LAND HO! ONE OF THE PHILIPPINE ISLANDS                                SMOLDERING VOLCANO             

17 August 1965
(USS Mann folding postcard)
…the whole trip was very enjoyable except for the heat. Too bad there is no air conditioning!

20 Aug 65 Friday,
We arrived in Subic Bay today and I finished the second roll of film. Included on it is:
1 Oakland-San Francisco Bridge
2-3 Alcatraz in the Bay
4 Me against San Francisco’s skyline
5-6-7 Golden Gate Bridge
8-14 Philippines and the ship
15 Volcano with steam coming from it
16 Subic Bay, including an aircraft carrier, an AKA, a destroyer and the two stacker is a ship identical to this one.
I bought a pair of binoculars at the PX for $11.00. Everything is real cheap…I sent a package home today…


21 Aug Sat
We left Subic Bay and began our last leg of the journey. There was a talent show tonight. Still hot.

22 Aug sun
Everyone is doing last minute washing. We are due to arrive at Qui Nhon tomorrow morning. I’ll close out today because I suspect I’ll be pretty busy the next few days and may not be able to write.
PS The APO is now 96307, I hope.

23 Aug 65
Today was the big day. Everything went very well. We off loaded from our ship onto an LCU, which is a land craft that comes right up to the beach and drops it’s front door on the beach. I was the first one off. A Co. was the first company and my platoon (3rd) was the first platoon to hit the beach. Didn’t even get my feet wet. We landed at 10:00 am.

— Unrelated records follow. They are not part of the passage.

First-principles data

Crystal  Symmetry  Theory  Elastic tensor component C11 [GPa]  Elastic tensor component C12 [GPa]  Elastic tensor component C13 [GPa]  Elastic tensor component C33 [GPa]  Elastic tensor component C44 [GPa]
AcHClI  R3m, No. 160  PET-MAD-S 1.6+D3(BJ) (machine-learned potential)  75.02  22.33  14.40  45.47  14.72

formula	space group	system	theory	remark	result
HfN$_4$Y$_5$	No. 12	-	DFT-r2SCAN	-	G-modulus 77 GPa; Young modulus 189 GPa
Fe$_2$Pd$_5$	No. 15	-	DFT-r2SCAN	-	ρ 10.61 g/cc; ΔE vs. competing phases 32 meV atom⁻¹; E$_{coh}$ per atom 4.39 eV/atom; density of states at the Fermi level 0.62 per eV per atom
Sc3AsS	Pnma	-	DFT-r2SCAN	-	ρ 4.19 g/cc; ΔE vs. competing phases 31 meV atom⁻¹; E$_{coh}$ per atom 5.05 eV/atom; density of states at the Fermi level 0.62 per eV per atom
Sc2GeS	R-3m	neutral S vacancy	r2SCAN+rVV10	-	total magnetic moment difference (cell with one vacancy minus perfect cell) 0.00 μ_B
cubic O$_3$SrTi	-	-	r2SCAN+rVV10, for its lowest face	-	surface energy 1.41 J m-2; ionization potential of the surface 4.23 eV
BiInSn$_4$	No. 12	-	DFT-r2SCAN	-	magnetization M 0.00 Bohr magnetons per atom
cubic SrZrO3	Pm-3m	-	DFT-r2SCAN	-	magnetization M 0.00 Bohr magnetons per atom
O$_8$SnZr$_3$	No. 1	-	G₀W₀@r2SCAN	-	calculated E$_g$^QP (G₀W₀) 5.50 eV
Fe$_5$Ge$_2$	No. 166	-	DFT-r2SCAN	-	bulk modulus B 150 GPa
CaGeNi	No. 129	-	revTPSS	-	E$_{form}$ -0.56 eV/atom
In$_2$Mg$_2$S$_5$	No. 164	-	r2SCAN+rVV10	-	energy cost of exfoliation per unit area (ΔE$_{exf}$) 16.2 meV/Å^2; exfoliation energy E$_{exf}$ (dispersion term omitted) 3 meV/Å^2
CdCu$_2$S$_2$Se$_2$Sn	No. 5	-	DFT-r2SCAN	-	ρ 5.29 g/cc; ΔE vs. competing phases 17 meV atom⁻¹; E$_{coh}$ per atom 3.36 eV/atom
C$_4$Nb$_3$Ta$_2$	No. 12	-	DFT-PBEsol	-	bulk modulus B 269 GPa
NO$_{32}$P$_7$Sb$_8$	No. 8	-	an optimally tuned hybrid (PBE-based)	-	tuned amount of Fock exchange in the short range 24.5 %; quadratic spread of the Wannier function used to tune the functional 0.99 Å²
Li$_4$O$_5$W	No. 79	-	DFT-HSE06	-	magnetization M 0.00 Bohr magnetons per atom
FeGa$_5$U	No. 123	(100) facet	DFT-r2SCAN	-	surface energy per unit area 1.57 J m-2
HfNi$_2$Si	No. 62	(101) facet	DFT-r2SCAN	on (101), with the saddle 0.81 eV below the gas	r²SCAN barrier height E$_b$ for dissociative chemisorption of gaseous H$_2$S 0.00 eV
In$_{16}$ReTi$_{47}$	No. 8	-	DFT-r2SCAN	-	bulk modulus B 103 GPa
As4Se3S3	Pmc21	-	G₀W₀@r2SCAN (with r2SCAN's spin-orbit coupling added)	-	calculated smallest direct gap from G0W0 with spin-orbit coupling 1.38 eV; calculated E$_g$,dir − E$_g$ (G0W0+SOC) 0.12 eV
AgCuSiTe$_4$Zn	No. 82	-	HSE06+D3	-	mean atomic volume 27.0 Å³/atom
CoTe$_2$Th$_3$	No. 12	(131) facet, no spin	DFT-r2SCAN	-	surface energy per unit area 0.79 J m-2
CrCuO$_6$Te	No. 7	-	r2SCAN+U	-	G-modulus 87 GPa; Young modulus 227 GPa
NaCd3O4	Cmmm	-	DFT-r2SCAN	-	elongation of the Wulff polyhedron 1; Wulff shape flatness 1.09; mean surface energy of the equilibrium morphology 0.639 J m-2; energy of formation for a particle 5 nanometres in size -1.119 eV/atom; sphericity (Wulff construction) 0.81
Nb3SeI3Br4	P3m1	pH: 7	a Pourbaix diagram	-	ΔG$_{pbx}$ (pH 7, 1.23 V) 2.32 eV/atom; fraction of non-O, non-H atoms dissolved or released as gas at pH 7 and 1.23 V 73 %; V(O-containing solid products)/V(parent) at pH 7, E = 1.23 V 0.4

                      LANDING CRAFT, LCU                                                                  DISEMBARKING

All our equipment was on the beach when we arrived. It took a while to get it all processed. We left the beach about 2:00 pm and moved to our bivouac area. We are 10 miles from Qui Nhon. What an experience to see this country. The conditions of living are amazing. Most people live in thatched roof, mud wall houses, with little or no furniture. Most Vietnamese in this area looked pleased to see us come.